Springsteen was the first of two defendants convicted of the grisly 1991 murders of four girls inside a North Austin yogurt shop. A third defendant Maurice Pierce, who prosecutors insisted was the mastermind behind the crime was released in 2003 after prosecutors dropped all charges against him; a Travis Co. grand jury twice declined to indict a fourth suspect, Forrest Welborn. (For more, see "Somebody Has to Die," June 15, 2001.) Springsteen was convicted in 2001, sentenced to die and sent to death row, where he's still waiting for the CCA to issue an opinion on his first round of appeals, filed in October 2002 and argued before the court in May 2003.
Indeed, as of noon today, April 20, it has been two years, 10 months, and 23 days that the court has been sitting on Springsteen's direct appeal of his capital-murder conviction without making a ruling or, a total of 151 weeks (rounded down), 1,058 days (including weekends), 25,392 hours, 1,523,520 minutes, or 91,411,200 seconds since six members of the court showed up to hear oral arguments on Springsteen's appeal. Calculated from the date that the appeal was actually filed, Oct. 16, 2002, a total of three years, six months, and four days have passed or, 1,282 days (including weekends), 183 weeks (rounded down), 30,768 hours, 1,846,000 minutes, or 110,764,800 seconds.

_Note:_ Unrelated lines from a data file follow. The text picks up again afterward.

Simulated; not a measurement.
{"formula": "TaS3", "space_group": "P2_1/m", "property": "band gap under pressure", "method": {"name": "r²SCAN+rVV10, from cells of slightly less and more volume with the shape and atoms relaxed, at 0 K", "program": "dft", "known_error": "In our tests of r²SCAN on nine mostly stiff crystals without moments, the gap's dE/d ln V was on average 1.0 eV from the measured one and its dE/dP 7 meV per GPa, though a soft crystal's error per GPa can be many times that."}, "notes": ["Its molecules, chains or layers are only weakly bound to one another, so the modulus, and any slope per GPa, is rough.", "The slopes leave out spin–orbit coupling, which can change them.", "The remaining notes are on the crystal's structure and ground state.", "A crystal with this formula and space group has been made, but this one began from another, predicted structure, and needn't have the same arrangement of atoms."], "caution": "Some of these results are doubtful; see the notes after them.", "values": {"gap_slope_with_pressure_meV_per_GPa": -24.0, "gap_slope_with_log_volume_eV": 0.99, "least_direct_gap_slope_with_log_volume_eV": 1.01, "hydrostatic_bulk_modulus_GPa": 41.3}, "structure": {"cell": {"a": 9.404, "b": 3.386, "c": 9.869, "beta": 107.43}, "sites": [["Ta", "2e", 0.0529, 0.25, 0.3294], ["Ta", "2e", 0.37, 0.25, 0.8078], ["S", "2e", 0.1157, 0.25, 0.6028], ["S", "2e", 0.4307, 0.25, 0.0896], ["S", "2e", 0.5901, 0.25, 0.3679], ["S", "2e", 0.7387, 0.25, 0.6007], ["S", "2e", 0.7983, 0.25, 0.1297], ["S", "2e", 0.9188, 0.25, 0.8396]], "relaxed_in": "r²SCAN+rVV10", "starting_structure": "a guess, made by putting other elements into another crystal's structure, and relaxing or resizing it with learned potentials"}, "ground_state": {"method": "r²SCAN+rVV10", "program": "dft", "energy_above_hull_meV_per_atom": 8, "band_gap_eV": 0.14, "band_gap_with_spin_orbit_eV": 0.15, "magnetic_order": "none"}, "notes_on_the_results": {"notes": ["With 1% less and more volume (steps of 0.01 in ln V), and the shape and atoms relaxed, the pressure changes by +0.44 and −0.39 GPa, which is a bulk modulus of 41.3 GPa. Each 1% of volume changes a by 0.50%, b by 0.13% and c by 0.58%, and the angles too.", "The r²SCAN+rVV10 gap changes by −10 meV when squeezed and by +10 meV when stretched, so dE/d ln V is 0.99 eV and dE/dP is −24.0 meV per GPa.", "The least direct gap changes by −10 meV when squeezed and by +10 meV when stretched, so its dE/d ln V is 1.01 eV and its dE/dP is −24.4 meV per GPa.", "A slope of under 1 eV in the volume is within the method's error, so even its sign is unsure.", "The remaining notes are on the crystal's structure and ground state.", "The crystal lies 8 meV per atom above another structure of this formula, a measured one (COD 4514335) in space group P2_1/m too but with its atoms arranged differently.", "In r²SCAN+rVV10, a gap as narrow as this crystal's is often half the real one, or less."]}, "run_times": {"this_property": ["r²SCAN+rVV10 relaxation in a fixed cell, 9 runs (16 atoms, 140 k-points): from 9 s (1 step) to 38 s (8 steps) on 16 vCPUs (AMD EPYC), summing to 3.5 min.", "r²SCAN+rVV10 single point with band energies, 3 runs (16 atoms, 84 k-points, bands at 152 k-points): 13 to 19 s each on 16 vCPUs (AMD EPYC), summing to 47 s.", "Together these used 69 vCPU-minutes."]}}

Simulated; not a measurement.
{"formula": "Mg2SbN3", "space_group": "Cmc2_1", "property": "orbital make-up of the electronic states", "method": {"name": "r²SCAN, with Löwdin's projections of the states", "program": "our DFT code", "known_error": "In our tests on 61 crystals, our DFT code and VASP agreed within 0.05 eV on a centre and 1 point on a share nine times in ten, but another choice of orbitals often changes a share by 10 to 60% of itself, and typically moves a centre by 0.1 eV, or by 0.3 for an early metal's d and 0.7 for a metal's p."}, "notes": ["Our DFT code projects the states on free atoms' orbitals, made orthogonal by Löwdin's method, and our own script averages over energy, so counts and shares are approximate.", "A shell's centre is the mean energy of the middle 80% of its filled states, over all its element's atoms, and its marks are the means around their 10% and 90% points. Its count includes its share of the bonds, so a formally empty shell has one too.", "What a shell has below the lowest energy that is counted, as in the 2s bands of N, O and F, is left out, so its count can be short.", "Energies are from the valence-band top, and states are counted down to −12 eV, or −17 for Sb 5s. A shell may have gaps between its marks, so its centre is a mean and needn't be a level. Weight in a distant band can pull a mark far out, and the centre too.", "The shares of the highest filled and the lowest empty state are means over any states that are degenerate with them. Those within 0.3 eV can differ, since a flatter band nearby can outweigh that state.", "These states are calculated without spin–orbit coupling, which would split Sb 5p.", "The remaining notes are on the crystal's structure and ground state.", "The gap in r²SCAN is typically 20 to 30% too narrow, by our tests."], "caution": "Some of these results are doubtful; see the notes after them.", "values": {"filled_shells": {"Sb 5s": {"electrons_per_atom": 1.1, "centre_eV": -10.67, "lower_mark_eV": -16.1, "upper_mark_eV": -5.9}, "Sb 5p": {"electrons_per_atom": 1.4, "centre_eV": -3.74, "lower_mark_eV": -5.6, "upper_mark_eV": -2.0}, "N 2p": {"electrons_per_atom": 4.7, "centre_eV": -1.94, "lower_mark_eV": -4.9, "upper_mark_eV": -0.4}}, "shares_within_0.3_eV_of_the_valence_band_top_percent": {"N 2p": 96, "Sb 5p": 1, "the rest": 4}, "shares_within_0.3_eV_of_the_conduction_band_bottom_percent": {"N 2p": 23, "Sb 5s": 15, "Sb 5p": 1, "the rest": 61}, "shares_of_the_highest_filled_state_percent": {"N 2p": 96, "Sb 5p": 1, "the rest": 3}, "shares_of_the_lowest_empty_state_percent": {"N 2p": 17, "Sb 5s": 14, "Sb 5p": 1, "the rest": 68}}, "structure": {"cell": {"a": 10.256, "b": 5.897, "c": 5.357}, "sites": [["Mg", "8b", 0.1703, 0.1622, 0], ["Sb", "4a", 0, 0.3245, 0.4942], ["N", "4a", 0, 0.347, 0.8752], ["N", "8b", 0.1605, 0.1745, 0.3894]], "relaxed_in": "r²SCAN", "starting_structure": "a calculated one from the Materials Project"}, "ground_state": {"method": "r²SCAN", "program": "our DFT code", "energy_above_hull_meV_per_atom": 0, "magnetic_order": "none"}, "notes_on_the_results": {"notes": ["The rest of the states lies in shells that aren't named, such as most elements' outer s, or in no orbital, as between the atoms. At the conduction-band bottom it is so large that the named shells are a poor description. Most metals' empty p shells aren't projected on, so their neighbours' counts and shares take in part of that weight."]}, "run_times": {"this_property": ["Our DFT code, r²SCAN single point with density of states (12 atoms, 5×5×5 k-mesh, 11×11×11 k-mesh for the density of states): 18 s on 16 vCPUs (Intel Xeon)."]}}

-10.573, 23.118], [-8.626, -10.569, 19.988], [-10.219, -9.657, 21.549], [-10.223, -7.829, 23.116], [-10.212, -7.824, 19.983], [-11.803, -6.912, 21.548], [-11.807, -5.084, 23.114], [-11.799, -5.08, 19.979], [-13.387, -4.167, 21.548], [-13.389, -2.338, 23.114], [-13.386, -2.336, 19.977], [-3.877, -15.145, 21.569], [-3.879, -13.316, 23.132], [-3.878, -13.316, 19.999], [-5.462, -12.4, 21.567], [-5.465, -10.571, 23.131], [-5.462, -10.569, 20.0], [-7.048, -9.655, 21.565], [-7.051, -7.826, 23.13], [-7.046, -7.822, 20.001], [-8.634, -6.91, 21.562], [-8.637, -5.081, 23.128], [-8.629, -5.077, 20.001], [-10.219, -4.166, 21.559], [-10.223, -2.337, 23.125], [-10.212, -2.332, 19.999], [-7.046, -4.166, 21.569], [-7.046, -2.336, 23.132], [-7.049, -2.338, 19.999], [-0.01, -0.008, 16.712], [-2.935, -1.959, 16.706], [-1.011, -4.907, 16.709], [0.905, -7.857, 16.711], [2.825, -10.798, 16.714], [-7.807, -0.979, 16.706], [-5.888, -3.924, 16.709], [-3.964, -6.861, 16.71], [-2.039, -9.8, 16.709], [-0.109, -12.737, 16.706], [-10.762, -2.938, 16.707], [-8.833, -5.873, 16.704], [-6.902, -8.811, 16.702], [-4.977, -11.758, 16.704], [-7.414, -11.274, 14.395], [2.321, -13.234, 14.395], [-0.509, -2.451, 14.395], [1.415, -5.392, 14.395], [-9.339, -8.333, 14.395], [-2.547, -12.254, 14.395], [-5.377, -1.47, 14.395], [-3.452, -4.412, 14.395], [-1.528, -7.352, 14.395], [0.396, -10.293, 14.395], [-10.244, -0.49, 14.395], [-8.32, -3.431, 14.395], [-6.396, -6.372, 14.395], [-4.471, -9.313, 14.395], [-6.905, -8.823, 11.896], [2.83, -10.784, 11.896], [0.0, 0.0, 11.896], [-10.754, -2.941, 11.896], [-8.83, -5.882, 11.896], [-2.038, -9.803, 11.896], [-0.113, -12.744, 11.896], [-2.943, -1.961, 11.896], [-1.019, -4.902, 11.896], [0.906, -7.843, 11.896], [-4.981, -11.764, 11.896], [-7.811, -0.98, 11.896], [-5.886, -3.921, 11.896], [-3.962, -6.862, 11.896], [-6.396, -6.372, 9.34], [-9.339, -8.333, 9.34], [-7.414, -11.274, 9.34], [-10.244, -0.49, 9.34], [-8.32, -3.431, 9.34], [-1.528, -7.352, 9.34], [0.396, -10.293, 9.34], [2.321, -13.234, 9.34], [-0.509, -2.451, 9.34], [1.415, -5.392, 9.34], [-4.471, -9.313, 9.34], [-2.547, -12.254, 9.34], [-5.377, -1.47, 9.34], [-3.452, -4.412, 9.34], [-5.886, -3.921, 7.062], [-8.83, -5.882, 7.062], [-6.905, -8.823, 7.062], [-4.981, -11.764, 7.062], [-7.811, -0.98, 7.062], [-1.019, -4.902, 7.062], [0.906, -7.843, 7.062], [2.83, -10.784, 7.062], [0.0, 0.0, 7.062], [-10.754, -2.941, 7.062], [-3.962, -6.862, 7.062], [-2.038, -9.803, 7.062], [-0.113, -12.744, 7.062], [-2.943, -1.961, 7.062]]}}], "run_times": ["starting structure from the learned potential PET-MAD, 2 runs (116 to 130 atoms): 37 to 58 s each on 16 vCPUs (Intel Xeon).", "r²SCAN+rVV10 relaxation in our DFT code, 2 runs (116 to 130 atoms): 319 to 1,046 s each on 60 vCPUs (AMD EPYC).", "r²SCAN+rVV10 single point in our DFT code, 2 runs (116 to 130 atoms): 191 to 205 s each on 60 vCPUs (AMD EPYC).", "r²SCAN+rVV10 single points on the whole and its two parts in our DFT code (116 atoms): 137 s on 60 vCPUs (AMD EPYC).", "r²SCAN+rVV10 single points on the whole and its two parts in our DFT code (130 atoms): 313 s on 60 vCPUs (AMD EPYC)."]}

Nonetheless, at press time, no one at the CCA was able to explain exactly why the court has taken such an exorbitant amount of time to issue a ruling in the case. Although Springsteen's appellate attorney Mary Kay Sicola outlined a number of points on appeal, the strongest is the contention that Springsteen's conviction should be overturned because the trial court erred by admitting portions of a nontestifying co-defendant's statement to police as evidence, but without affording Springsteen the opportunity to cross-examine the evidence a move that appeared to boldly violate the Sixth Amendment's guarantee that a defendant may cross-examine witnesses. At issue, specifically, is the district court's decision to allow portions of co-defendant Michael Scott's "confession" to police into evidence; the court allowed an Austin Police detective to read redacted portions of Scott's testimony to jurors thus violating the so-called Confrontation Clause, Sicola argued.
Indeed, it seems that as the CCA has been ahem deliberating Springsteen's case, the U.S. Supreme Court in March 2004 settled the argument, ruling, in an unrelated case, that confrontation is the only way to satisfy the Confrontation Clause. "Where testimonial statements are at issue, the only indicium of reliability sufficient to satisfy constitutional demands is the one the Constitution actually prescribes: confrontation," opined Justice Antonin Scalia. Given the clear mandate, the CCA's apparent thumb twiddling is even more bizarre a delay that some court watchers suggest is a rather passive-aggressive, if not a downright devious way to stick it to Springsteen; knowing that a case must be overturned, some lawyers suggest, justices may sit on the opinion drafts, stalling in order to send a message. The alternative, of course, is that the justices are too befuddled or too unorganized to get the job done if that's the case, we're glad we're not in charge of compiling the bench's takeout lunch order.